__EXERCISE AIM__:
Answer these questions from the fontconfig discussion below:
1. Which configuration file does the asker say is already in /etc/fonts/conf.d/?
2. From which program can the fonts in question be extracted?
3. Which element should be added to disable embedded bitmaps only for selected fonts, and where should it go?

__EXCERPT PROVIDED__:

══════════

13

I have the Microsoft C-Fonts installed, and they're wonderful. However, Calibri appears as a bitmap font in a lot of the sizes that it appears. How do I tell fontconfig to forbid Calibri (and Cambria,etc.) from being rendered from the embedded bitmaps? I already have 70-no-bitmaps.conf in my /etc/fonts/conf.d/ directory.

The fonts in question can be extracted from the PowerPoint Viewer.

2
  • AFAIK those fonts aren't freely distributable? (So I can't test them.) But are you sure they use bitmaps, and don't just disable antialiassing?
    – JanC
    Jan 11, 2011 at 19:33
  • @JanC The fonts do indeed use prerendered bitmaps. Jan 29, 2011 at 6:57

2 Answers 2

20

/etc/fonts/conf.d/70-no-bitmaps.conf only rejects bitmap fonts, they don't disable embedded bitmaps, which is the case here. I don't know why they didn't put the setting to disable embedded bitmaps in the same conf file. Anyways, put the following in your ~/.config/fontconfig/conf.d/20-no-embedded.conf (or, for older versions of Ubuntu, in ~/.fonts.conf.d/20-no-embedded.conf):

<?xml version="1.0"?>
<!DOCTYPE fontconfig SYSTEM "fonts.dtd">
<fontconfig>
  <match target="font">
    <edit name="embeddedbitmap" mode="assign">
      <bool>false</bool>
    </edit>
  </match>
</fontconfig>

This will disable embedded bitmap for all fonts. If you want to disable only for select fonts, add <test> element:

<test name="family" compare="contains">
  <string>Calibri</string>
  <string>Cambria</string>
</test>

before <edit ....

4
  • Should this be put in /etc/fonts/conf.d, or better in /etc/fonts/conf.avail and symlinked to conf.d, like all the other config files? Is this reserved for the config files provided by the ubuntu distribution? Does it matter?
    – knb
    Apr 21, 2012 at 15:50
  • 1
    @knb by default ubuntu/debian settings, fontconfig will load anything in ~/.fonts.conf.d/ as well. So I suggest you put it there to avoid mucking with system configs. Unless you want to make it available to all users, then you can put it in /etc/fonts/conf.d, or put it in avail and symlink it to conf.d to use it when you need it (you can delete the symlink when you feel like turning it on, vice versa)

══════════

__EXCERPTED DATA__:
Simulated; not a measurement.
{"property": "energy of slip along a plane", "host": "ZrN", "host_structure": "rock-salt", "slip": "slip by 1/2[1 -1 0] on (1 1 0)", "condition": "+3% of normal strain", "series": ["The slip by 1/2[1 -1 0] on (1 1 0) in rock-salt ZrN, by normal strain"], "definition": "It's the generalised stacking-fault energy: the excess over the perfect crystal, for each unit of area, as the crystal above a plane slips on that below. Its highest value is the unstable fault energy, and isn't a dislocation's Peierls barrier. On the straight path the atoms and the cell relax only along the normal. Its second half mirrors its first. No atom relaxes along the vector, and the plane keeps its smallest cell, so a lower route may exist. The strain lies along the normal, with the plane's lattice held. Every functional's energy is at r²SCAN's constant normal stress, and counts the work done against that, which is most of the strain's effect, so their agreement on it says little.", "method": "r²SCAN, with plane waves and PAW, in a leaning periodic cell of 26 atoms with no vacuum, and one slip plane in its 22 Å. The learned potential PET-MAD mapped 121 shifts, up to 1.1 Å to either side of the straight path, in the unstrained neutral crystal. It found no route over 4% lower, and r²SCAN's top fell by under 2% when it was shaken and freed sideways. The plane waves faded out smoothly about a cutoff of 510 eV, with Gaussian smearing of 0.2 eV, and energies are taken to zero width. It was relaxed on 10×7×2 (generalised) k-points, and its energy is on 17×12×2 (generalised). The DFT code's search for lower electronic states ran on each final structure, and included magnetic ones. PBEsol, RPBE and LDA repeated the highest points as single points on r²SCAN's structures, at 480, 480 and 480 eV. The structures were scaled by 0.993 for PBEsol, 1.007 for RPBE and 0.987 for LDA, which brings the pure host to that functional's own volume. There is no spin–orbit coupling, and no vibration or temperature. Neighbours are listed out to 2.80 Å, or to 1.22 times the nearest one's distance if that is more.", "known_errors": "The energy of slip hasn't been checked against measurements. Cells half as long again moved six curves' tops by 0.3% on average. A search on a wider grid, with about four times the points, found no lower unbroken path for any of 20 curves drawn at random. A stable fault at a curve's end is good to about 5 mJ/m² or 3%. A metal's expansion can be 0.05 Å off, as it's relaxed on the coarser mesh. The effect of strain or of carriers hasn't been checked against measurements.", "geometry_r2SCAN": {"vector_in_the_printed_cells_ang": [3.243, 0.0, 0.0], "its_length_ang": 3.243, "gap_between_the_atomic_planes_ang": 1.67}, "straight_path": {"highest_energy_mJ_per_m2": {"r2SCAN": 952, "PBEsol": 1044, "RPBE": 764, "LDA": 1133}, "agreement": "The methods agree on the sign. They span 369, or 38% of their mean size.", "its_share_of_the_vector": 0.31, "steepest_slope_r2SCAN_GPa": 16.95, "curve_r2SCAN": {"share_of_the_vector": [0.083, 0.167, 0.25, 0.31, 0.333, 0.417, 0.5], "energy_mJ_per_m2": [275, 702, 921, 952, 947, 904, 880], "restoring_stress_GPa": [16.57, 12.56, 3.78, -0.17, -1.02, -1.6, 0.0], "expansion_along_the_normal_ang": [0.06, 0.19, 0.3, 0.36, 0.38, 0.41, 0.42], "shortest_distance_across_the_plane_ang": ["Zr–N 2.22", "Zr–N 2.21", "Zr–N 2.22", "Zr–N 2.22", "Zr–N 2.22", "N–Zr 2.21", "Zr–N 2.20"]}, "at_the_highest_point_r2SCAN": {"on_the_coarser_mesh_mJ_per_m2": 944, "nearest_inequivalent_atoms": [{"element": "N", "height_ang": -4.34, "neighbours_ang": "2 Zr at 2.293, 2 Zr at 2.331, 2 Zr at 2.340", "bader_charge_e": -1.98}, {"element": "Zr", "height_ang": -4.33, "neighbours_ang": "2 N at 2.293, 2 N at 2.312, 2 N at 2.344", "bader_charge_e": 1.98}, {"element": "N", "height_ang": -2.68, "neighbours_ang": "4 Zr at 2.292, 2 Zr at 2.312", "bader_charge_e": -1.99}, {"element": "Zr", "height_ang": -2.67, "neighbours_ang": "2 N at 2.277, 2 N at 2.293, 2 N at 2.331", "bader_charge_e": 2.03}, {"element": "N", "height_ang": -1.07, "neighbours_ang": "1 Zr at 2.220, 2 Zr at 2.277, 2 Zr at 2.293", "bader_charge_e": -1.91}, {"element": "Zr", "height_ang": -1.06, "neighbours_ang": "1 N at 2.220, 4 N at 2.292", "bader_charge_e": 1.87}], "cell_ang": [[3.243, 0.0, 0.0], [0.0, 4.586, 0.0], [-0.616, -2.293, 22.069]], "atoms_ang": ["Zr 1.621 2.293 0.839", "N 1.621 0.000 0.835", "Zr 0.000 0.000 2.489", "N 0.000 2.293 2.498", "Zr 1.621 2.293 4.163", "N 1.621 0.000 4.172", "Zr 0.000 0.000 5.864", "N 0.000 2.293 5.850", "Zr 1.621 2.293 7.525", "N 1.621 0.000 7.513", "Zr 0.000 0.000 9.133", "N 0.000 2.293 9.124", "Zr 2.627 2.293 11.258", "N 2.627 0.000 11.267", "Zr 1.005 0.000 12.866", "N 1.005 2.293 12.878", "Zr 2.627 2.293 14.527", "N 2.627 0.000 14.541", "Zr 1.005 0.000 16.228", "N 1.005 2.293 16.219", "Zr 2.627 2.293 17.902", "N 2.627 0.000 17.893", "Zr 1.005 0.000 19.552", "N 1.005 2.293 19.556", "Zr 2.627 2.293 21.230", "N 2.627 0.000 21.230"]}}, "perfect_crystal_r2SCAN": {"space_group": "Fm-3m (225)", "unstrained_cell_to_which_the_indices_refer": {"a_ang": 4.586, "b_ang": 4.586, "c_ang": 4.586, "alpha": 90.0, "beta": 90.0, "gamma": 90.0}, "bulk_modulus_at_fixed_shape_and_sites_GPa": 262, "stress_xx_yy_zz_GPa_tension_positive": [5.5, 3.5, 12.5], "atoms": [{"element": "Zr", "neighbours_ang": "2 N at 2.293, 4 N at 2.328", "bader_charge_e": 1.98}, {"element": "N", "neighbours_ang": "2 Zr at 2.293, 4 Zr at 2.328", "bader_charge_e": -1.98}]}, "run_times": ["r²SCAN relaxation of the perfect crystal, in the DFT code (2 atoms): 22 s on 8 vCPUs (AMD EPYC).", "a search of paths of slip on the learned potential PET-MAD (16 atoms): 37 s on 16 vCPUs (AMD EPYC).", "r²SCAN single points of the perfect crystal, in the DFT code (26 atoms): 428 s on 8 vCPUs (Intel Xeon).", "r²SCAN relaxations and single points along a slip, in the DFT code, 8 runs (26 atoms): 148 to 396 s each on 16 vCPUs (AMD EPYC, Intel Xeon).", "PBEsol search for the perfect crystal's volume, in the DFT code (2 atoms): 23 s on 8 vCPUs (Intel Xeon).", "PBEsol single points on r²SCAN's structures, in the DFT code (26 atoms): 301 s on 16 vCPUs (AMD EPYC 9755).", "RPBE search for the perfect crystal's volume, in the DFT code (2 atoms): 23 s on 8 vCPUs (Intel Xeon).", "RPBE single points on r²SCAN's structures, in the DFT code (26 atoms): 190 s on 16 vCPUs (Intel Xeon).", "LDA search for the perfect crystal's volume, in the DFT code (2 atoms): 22 s on 8 vCPUs (Intel Xeon).", "LDA single points on r²SCAN's structures, in the DFT code (26 atoms): 201 s on 16 vCPUs (AMD EPYC 9755)."]}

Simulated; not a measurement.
{"formula": "Ta0.476V1.524C", "space_group": "P-3m1", "property": "random alloy", "of": {"alloy": "(Ta1-xVx)2C", "x": 0.762}, "method": {"name": "r²SCAN on a special quasirandom cell of 63 atoms, at 0 K and without the entropy of mixing", "program": "The DFT code, and icet 4.0 for the arrangement", "known_error": "We have no test on such alloys, and in our tests on eight alloys of two metals, the mixing energy missed the measured or fitted one by 17 meV per atom on average, and by 48 in Cu–Au."}, "notes": ["Neither end member was found to have moments, and the cell was calculated without spin.", "The distances are means over each shared site's 3 nearest atoms.", "The formation energy is relative to bcc V, bcc Ta and graphite."], "structure": {"cell": {"a": 2.94, "c": 4.639}, "sites": [[{"Ta": 0.238, "V": 0.762}, "2d", "1/3", "2/3", 0.252], ["C", "1a", 0, 0, 0]], "relaxed_in": "r²SCAN", "starting_structure": "one between the relaxed Ta2C and V2C, both begun in the structure of Ta2C, which is a measured one from the Crystallography Open Database"}, "values": {"mixing_energy_meV_per_atom": 42.8, "interaction_parameter_eV_per_shared_site": 0.354, "formation_energy_eV_per_atom": -0.55, "density_g_per_cm3": 8.4, "volume_Å3_per_atom": 11.58, "volume_above_vegards_law_percent": 1.2, "mean_nearest_neighbour_distances_Å": {"Ta–C": 2.14, "V–C": 2.04}}, "ground_state": {"method": "r²SCAN", "program": "dft", "energy_above_hull_meV_per_atom": 52}, "notes_on_the_results": {"notes": ["Among measured and predicted phases the hull is of V2C (Pnma) and Ta2C (P-3m1), and lies 9 meV per atom below the end members in this structure, from which the mixing energy is taken.", "The mixing energy takes the end members on the cell's own k-points, and would be 42.7 meV per atom with them on their usual meshes. In our tests on small cells of metals, the k-points left errors of up to 4 meV per atom in the mixing energy.", "The structure is the supercell's average, in Ta2C's symmetry, and the atoms lie up to 0.11 Å from its sites. A learned potential took the relaxation's first steps, and DFT finished it.", "The V₂C on the hull lies 9 meV per atom below a measured form, which is in space group Pbcn (COD 1533881)."]}, "run_times": {"this_property": ["r²SCAN single point, 16 runs: from 2 s (3 atoms, 847 k-points, light settings) to 33 s (3 atoms, 2,940 k-points) on 4 vCPUs, summing to 2.6 min.", "r²SCAN single point (63 atoms, 140 k-points): 3.4 min on 16 vCPUs (AMD EPYC).", "r²SCAN relaxation, 2 runs (3 atoms, 6 steps): 10 s (1,125 k-points) and 10 s (1,352 k-points) on 4 vCPUs.", "r²SCAN relaxation, 3 runs: from 8 s (3 atoms, 6,174 k-points, 5 steps) to 3.1 min (63 atoms, 60 k-points, 4 steps) on 16 vCPUs (AMD EPYC), summing to 3.5 min.", "r²SCAN single point with band energies, 2 runs (3 atoms): 6 s (1,352 k-points, bands at 540 k-points) and 12 s (1,728 k-points, bands at 724 k-points) on 4 vCPUs.", "r²SCAN single point with density of states (3 atoms, 3,600 k-points): 22 s on 4 vCPUs (Intel Xeon).", "r²SCAN+SOC single point with density of states (3 atoms, 3,600 k-points): 8 s on 16 vCPUs (AMD EPYC).", "The learned potential PET-OMat, first guess at the structure, which DFT may not use (3 atoms): 10 s on 4 vCPUs (AMD EPYC).", "The learned potential PET-MAD, relaxations of the shaken end members, with the choice of their supercell, 2 runs: 25 s (63 atoms) and 33 s (117 atoms) on 4 vCPUs (Intel Xeon).", "HSE06 single point with band energies, 2 runs (3 atoms, 450 k-points, bands at 8 k-points): 46 to 59 s each on 16 vCPUs (AMD EPYC).", "icet and the learned potential PET-MAD, search for a special quasirandom structure, and its relaxation to start DFT from (63 atoms): 31 s on 4 vCPUs (Intel Xeon).", "Together these used 2.7 vCPU-hours.", "Of these, the runs added for a random alloy's supercell (methods run: r²SCAN, a learned potential, HSE06) used 2.6 vCPU-hours.", "A calculation may also rest on runs that weren't added for it.", "Its runs, timed or not, include those on its pure end members."]}}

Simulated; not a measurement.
{"formula": "As2Te2S", "space_group": "R-3m", "property": "surface energy and band edges", "of": {"face": "(1 0 -1 7)", "termination": "Te, with As at 0.36 Å beneath it as cut"}, "method": {"name": "r²SCAN+rVV10 on a slab, with HSE06 for the band edges that are marked so", "program": "dft", "known_error": "In our tests on ten faces, ionisation energies were on average 0.4 eV off in HSE06 and 0.8 in r²SCAN, and up to 1.1 and 1.7 too low (MgO), and seven faces' affinities 0.3 and 0.4 eV off on average, and up to 0.9 and 1.2; the surface energy is untested."}, "notes": ["Layers, chains or molecules can stay where the learned potential left them, with forces under the limit, so the outer atoms' moves are unsure.", "The cut breaks 8.2 As–S (2.74 Å) and 4.1 As–Te (2.78 Å) bonds per nm², for the two new faces together.", "The slab is bare and stoichiometric. A learned potential (PET-OMat) chose its cut and starting positions, from which r²SCAN+rVV10 relaxed it, with its middle held. A reconstruction may have been missed.", "The remaining notes are on the crystal's structure and ground state.", "Without spin–orbit coupling, a narrow gap in r²SCAN+rVV10 of a compound of Sb, Te, Hg or Tl can be too wide as well as too narrow.", "With spin–orbit coupling a gap in r²SCAN+rVV10 is usually too narrow, so it needn't be nearer the real one than the gap without."], "caution": "Some of these results are doubtful; see the notes after them.", "structure": {"cell": {"a": 3.903, "c": 29.137}, "sites": [["As", "6c", 0, 0, 0.3868], ["Te", "6c", 0, 0, 0.224], ["S", "3a", 0, 0, 0]], "relaxed_in": "r²SCAN+rVV10", "starting_structure": "a calculated one from the Alexandria database", "slab": {"atoms": 40, "thickness_A": 21.0, "surface_cell": {"a": 3.9, "b": 12.66, "gamma": 98.9}}}, "values": {"surface_energy_J_per_m2": 0.26, "ionisation_energy_eV": 5.18, "electron_affinity_eV": 4.42, "ionisation_energy_hse06_eV": 5.34, "electron_affinity_hse06_eV": 4.33, "gap_at_face_eV": 0.76, "tensile_surface_stress_averaged_over_directions_N_per_m": 0.0, "outer_atoms_move_out_from_slab_middle_A": {"Te": 0.21}}, "ground_state": {"method": "r²SCAN+rVV10", "program": "dft", "energy_above_hull_meV_per_atom": 31, "magnetic_order": "none"}, "notes_on_the_results": {"notes": ["The surface stress isn't converged with thickness: a thinner slab gives 0.3 N/m.", "The values leave out spin–orbit coupling, which takes the crystal's gap from 0.76 to 0.58 eV, and can move both band edges."]}, "run_times": {"this_property": ["The learned potential PET-OMat, first guess at the structure, which DFT may not use (5 atoms): 7 s on 4 vCPUs (Intel Xeon).", "The learned potential PET-OMat, screening and relaxations of candidate slabs, 3 runs (at most 128 atoms): from 31 s (1 face) to 87 s (14 faces) on 16 vCPUs, summing to 2.6 min.", "r²SCAN+rVV10 relaxation in a fixed cell (10 atoms, 36 k-points, cell with vacuum, 5 steps): 9 s on 4 vCPUs (Intel Xeon 6975P-C).", "r²SCAN+rVV10 single point, 2 runs: 7 s (10 atoms, 64 k-points, cell with vacuum) and 15 s (5 atoms, 256 k-points) on 4 vCPUs.", "r²SCAN+rVV10 relaxation in a fixed cell, 5 runs (cell with vacuum): from 7 s (15 atoms, 36 k-points, 2 steps) to 57 s (35 atoms, 18 k-points, 9 steps) on 16 vCPUs (AMD EPYC), summing to 3.3 min.", "r²SCAN+rVV10 single point, 4 runs: from 8 s (10 atoms, 25 k-points, cell with vacuum) to 23 s (5 atoms, 312 k-points) on 4 vCPUs (AMD EPYC), summing to 61 s.", "r²SCAN+rVV10 single point, 6 runs (cell with vacuum): from 9 s (25 atoms, 10 k-points) to 28 s (30 atoms, 24 k-points) on 16 vCPUs (AMD EPYC), summing to 2.0 min.", "r²SCAN+rVV10 single point with band energies, 3 runs (cell with vacuum): from 10 s (15 atoms, 64 k-points, bands at 16 k-points) to 63 s (40 atoms, 24 k-points, bands at 26 k-points) on 16 vCPUs (AMD EPYC), summing to 2.2 min.", "r²SCAN+rVV10 single point with band energies, 2 runs (5 atoms, bands at 1 k-point): 5 s (121 k-points) and 6 s (169 k-points) on 4 vCPUs (AMD EPYC).", "HSE06 single point with band energies (5 atoms, 121 k-points, bands at 7 k-points): 18 s on 16 vCPUs (AMD EPYC).", "HSE06 single point, 3 runs (cell with vacuum): from 10 s (10 atoms, 25 k-points) to 2.7 min (30 atoms, 10 k-points) on 16 vCPUs (AMD EPYC), summing to 3.8 min.", "Together these used 3.9 vCPU-hours.", "These runs were for 3 cuts of its faces together."]}}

══════════

__OUTPUT OF THE EXERCISE__:
1. 70-no-bitmaps.conf
2. The PowerPoint Viewer
3. A <test> element, placed before <edit ....